I still believe the answers we give to the big questions are important, but how we answer those questions is equally important. When people resist our message, I wonder if what they’re resisting is the content of the message or the way in which its delivered?

Rollins continues:

Orthodoxy as right belief will cost us little; indeed, it will allow us to sit back with our Pharisaic doctrines, guarding the ‘truth’ with the purity of our interpretations. But orthodoxy, as believing in the right way, as bringing love to the world around us and within us. . .that will cost us everything. For to live by that sword, as we all know, is to die by it.

Peter Rollins, How (Not) To Speak of God, Emerging Theology, Emerging Church

Comments

  1. Dead on. The cost of truly wrapping ourselves in Christ is tremendous… the stakes are incredibly high. We should move according to our beliefs and through our relationship with Christ, leaving the work of the paradigm shift to the Holy Spirit. As stated in Acts 5:38-39, “…For if their purpose or activity is of human origin, it will fail. But if it is from God, you will not be able to stop these men; you will only find yourselves fighting against God.”
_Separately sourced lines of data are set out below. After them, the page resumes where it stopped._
{"compound": "ordered OsRuGe0.5Sn1.5", "space_group": "P1", "method": "PBEsol", "Os–neighbour distance averaged over the 13 closest atoms [Å]": 2.911}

First-principles data

1. zinc metasilicate [R3c]: r2SCAN+D3(BJ)-ATM mh* (harmonic average over directions) 1.982 m_e
2. InBiO4 [Cmmm], +1.5% biaxial strain in the (001) plane: SevenNet-l3i5 (machine-learned potential) lowest ω_opt(Γ) (< 0 if imaginary) 93.62 1/cm
3. Zn4Hf3SnO12 [P-1]: r²SCAN average distance between Sn and its 6 nearest neighbours 2.070 Å
4. Mg3ZnSi2 [Pn-3m]: LDA volume 20 Å^3/atom
5. GdSc4 [I4/mmm]: MACE-MPA-0 (machine-learned potential) (remark: not the ground state) lowest ω_opt(Γ) (< 0 if imaginary) 74.01 1/cm
6. ScHfIrAg [F-43m]: GGA-PBEsol bulk modulus K 156 GPa
7. BaS2 [Immm]: PBE0-1/3 calculated minimum direct band gap 3.879 eV
8. MgLaSn [P6_3/mmc]: GGA-PBEsol second-order elastic constant C33 64.68 GPa, second-order elastic constant C44 49.66 GPa, direction-averaged ωp 2.818 eV, intraband plasma frequency ωp (E ∥ ab) 2.492 eV, intraband plasma energy for polarisation parallel to the c axis 3.376 eV, direction-averaged ρλ 21.49 10⁻¹⁶ Ω m²
9. Ba6SrCa2Zn3 [Cmm2], +3% (001) biaxial strain: GGA-PBEsol lowest ω_opt(Γ) (< 0 if imaginary) 36.92 1/cm
10. zircon-type lanthanum vanadate: HSE calculated electronic band gap 4.5 eV [measured: LaVO4 (monoclinic monazite, P21/c): band gap 3.4 eV (powder, 300 K, diffuse reflectance)]
11. HgZn3TeS3 [Cm]: PET-OMAD-S (machine-learned potential) Voigt–Reuss–Hill shear modulus 24.83 GPa, modulus of elasticity (Hill average) 65.79 GPa, highest Γ-point phonon frequency of the simulation cell 308.3 1/cm, excess enthalpy over a mechanical mixture of Cm HgZn3S4 and Cm HgZn3Te4 29.03 meV per atom, Poisson's ratio (Voigt–Reuss–Hill average) 0.325, polycrystalline longitudinal elastic wave velocity vl 4.108 km s⁻¹
12. BaSrScNbO6 [Cm], +1% biaxial strain in the (001) plane, other dimensions held: PET-MAD-S 1.6 (machine-learned potential) E(ε) − E(0) 2.846 meV per atom, mean in-plane stress (negative in compression) 3.321 GPa
13. Cd3HgSe4 [R3m]: GGA-PBEsol volume 28 Å^3/atom
14. AlSe [Immm]: r2SCAN+rVV10 DOS near EF (about ±0.4 eV) 0.385 states/eV per atom
15. CoPt8 [I4/mmm], P = 15 GPa: GGA-PBEsol (remark: without LO-TO splitting) highest-frequency Γ mode without LO–TO splitting 210 1/cm
16. WVN [C2/m]: SevenNet-0 (machine-learned potential) (remark: without LO-TO splitting) highest-frequency Γ mode without LO–TO splitting 641 1/cm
## film of CuTa on a-HfO2
r2SCAN with HSE06 band edges results
remark: a learned potential made the glass; doubtful
p-type Schottky barrier height: 3.947 eV

## amorphous Ge0.7Hf0.3O2 on 4H-SiC
r2SCAN with hybrid band edges results
remark: a learned potential made the glass
hole barrier from 4H-SiC into Ge0.7Hf0.3O2: 2.95 eV

## a-Zn0.8Sr0.2O on top of GaN
r2SCAN with hybrid band edges results
remark: a learned potential made the glass
hole barrier from GaN into Zn0.8Sr0.2O: 0.557 eV

## a-Er0.6Ga0.4O1.5 on top of GaN
r2SCAN with hybrid band edges results
remark: a learned potential made the glass; 4f levels left out
hole barrier from GaN into Er0.6Ga0.4O1.5: 1.208 eV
DFT results

* ordered CsCl₀.₇₅Br₀.₂₅ in No. 139: HSE06 hybrid DFT calculated largest E_g near the Fermi energy 5.875 eV, calculated HOMO-LUMO gap 5.875 eV
* KNaTa₂O₆ in No. 225, Pb_Na defect, 1 in 4: DFT (PBEsol) calculated largest E_g near the Fermi energy 2.358 eV, calculated HOMO-LUMO gap 0.000 eV
* BaTiV₂O₈ in No. 12, P_O defect (site 1 of 3), 1 in 32: HSE06 hybrid DFT (remark: doubtful) calculated largest E_g near the Fermi energy 1.564 eV
* Li₇VN₄ in No. 137, Vac_Li× defect (next to 4 Li, 4 N and 2 V), 48-atom cell: DFT (PBEsol) calculated largest E_g near the Fermi energy 2.403 eV, calculated HOMO-LUMO gap 0.000 eV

{"compound": "AuCuSb", "space_group": "F-43m", "method": "DFT (r2SCAN)", "near-Fermi-level density of states (DOS, window half-width ≈ 0.2 eV) [states/eV per atom]": 0.333, "mean Fermi speed [10⁵ m/s]": 9.640}
{"compound": "Ni3CuSn2", "space_group": "P6/mmm", "method": "DFT-PBEsol", "near-Fermi-level density of states (DOS, window half-width ≈ 0.2 eV) [states/eV per atom]": 0.517, "GH [GPa]": 51.67, "Hill-averaged Young's modulus [GPa]": 137.2, "elastic stiffness coefficient c11 [GPa]": 189.5, "elastic stiffness coefficient c12 [GPa]": 113.9, "elastic stiffness coefficient c13 [GPa]": 78.93}
{"compound": "Mo6RuCo", "space_group": "Pm-3", "system": "on the lattice of V6RuCo", "method": "DFT (r2SCAN)", "remark": "doubtful", "near-Fermi-level density of states (DOS, window half-width ≈ 0.2 eV) [states/eV per atom]": 1.097}
{"compound": "Nb3Mo", "space_group": "Cmcm", "method": "DFT (r2SCAN)", "near-Fermi-level density of states (DOS, window half-width ≈ 0.2 eV) [states/eV per atom]": 1.002}
{"compound": "Ca2Mg3Au", "space_group": "R-3m", "method": "DFT (r2SCAN)", "remark": "doubtful", "near-Fermi-level density of states (DOS, window half-width ≈ 0.2 eV) [states/eV per atom]": 0.616}
{"compound": "Nb4C2SnS", "space_group": "P-6m2", "method": "TM", "near-Fermi-level density of states (DOS, window half-width ≈ 0.2 eV) [states/eV per atom]": 0.427}
{"compound": "ScNi4Au", "space_group": "F-43m", "system": "+1.2% [111] uniaxial strain", "method": "r2SCAN+SOC", "near-Fermi-level density of states (DOS, window half-width ≈ 0.2 eV) [states/eV per atom]": 0.950, "elastic strain energy [meV/atom]": 1.309, "stress along the uniaxial loading direction (positive for tension) [GPa]": 2.810}
{"compound": "CrB-type ScSi", "method": "DFT-PBEsol", "near-Fermi-level density of states (DOS, window half-width ≈ 0.2 eV) [states/eV per atom]": 0.520, "mean Fermi speed [10⁵ m/s]": 4.221}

DFT results

Compound; Space group; Case; Theory; Remark; Result
Na3InI2Cl4; P-1; ε_biax = +3% in the (001) plane; DFT-HSE06; doubtful: two programs disagree under PBEsol; longest distance from Cl to its first shell of neighbours 3.171 Å
Cl3F; Cmc21; -; HSE06+D3; -; longest distance from Cl to its first shell of neighbours 1.968 Å
InAlCl6; C2; ε_biax = +1% in the (001) plane; HSE06+D3; -; "longest distance from Cl to its first shell of neighbours 2.532 Å; strain normal to the (001) plane -0.312 %"
K2HfCl2I4; C2/m; +2.4% axial strain in the [001] direction; DFT-r2SCAN; -; "longest distance from Cl to its first shell of neighbours 2.423 Å; mean transverse strain -0.653 %"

DFT (PBEsol) gives SnThTl2S4 (space group P2/m) an E_form of -1.00 eV per atom.
hybrid DFT (HSE06) gives IrCa2O3 (space group Immm) an E_form of -2.04 eV per atom.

Calculated properties

Task: estimate the r²SCAN result for wurtzite-derived Mg2SbN3 (-1.6% [001] uniaxial strain).
Answer: longest N bond length in the first coordination shell 2.159 Å and mean transverse normal strain 0.436 %

Task: estimate the r²SCAN result for Al3Ga2N5 in Imm2 (at a pressure of 20 GPa).
Answer: longest N bond length in the first coordination shell 1.909 Å and (V − V0)/V0 -7.894 %

Task: estimate the r²SCAN result for Li5NBr2 in Immm (at 8 GPa).
Answer: longest N bond length in the first coordination shell 1.872 Å and (V − V0)/V0 -17.78 %

Task: estimate the r²SCAN result for Al2NP in Pmn21.
Answer: longest N bond length in the first coordination shell 2.021 Å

  2. I’ve heard good things about this book and just ordered it, along with The Irresistable Revolution and Whose Bible Is It, so my stack of books is slowly increasing.

  3. I don’t think “being right” is all its cracked up to be. A lost man can spout off the 5 step salvation plan and the “pattern” for worship, and cite Campbell and Stone to sure up their arguements.

    Only when what I believe changes how I interact with others, especially outside the church, am I a disciple. Only the radical, unconditional love of Jesus in shoe leather marks out true disciples. Going to church is not a test of being right with God.

    Grace and Peace,
    Royce Ogle

  4. Wholeheartedly agree: the right beliefs should come from knowing God. knowing God will result in being His ambassdors, and in being more like Jesus in our love as well as in our thoughts and being.

  5. Wow. Just Wow. Great quotes, that put just the right words around what so many of us are learning. Thanks for sharing that source.

  6. I’m not sure I’m seeing the difference. If one’s “right beliefs” (and don’t we all think we have them) aren’t manifested in how we live and interact and connect with people, aren’t those beliefs somehow “wrong”? I mean, shouldn’t “right beliefs” lead to “right living”, Godly living?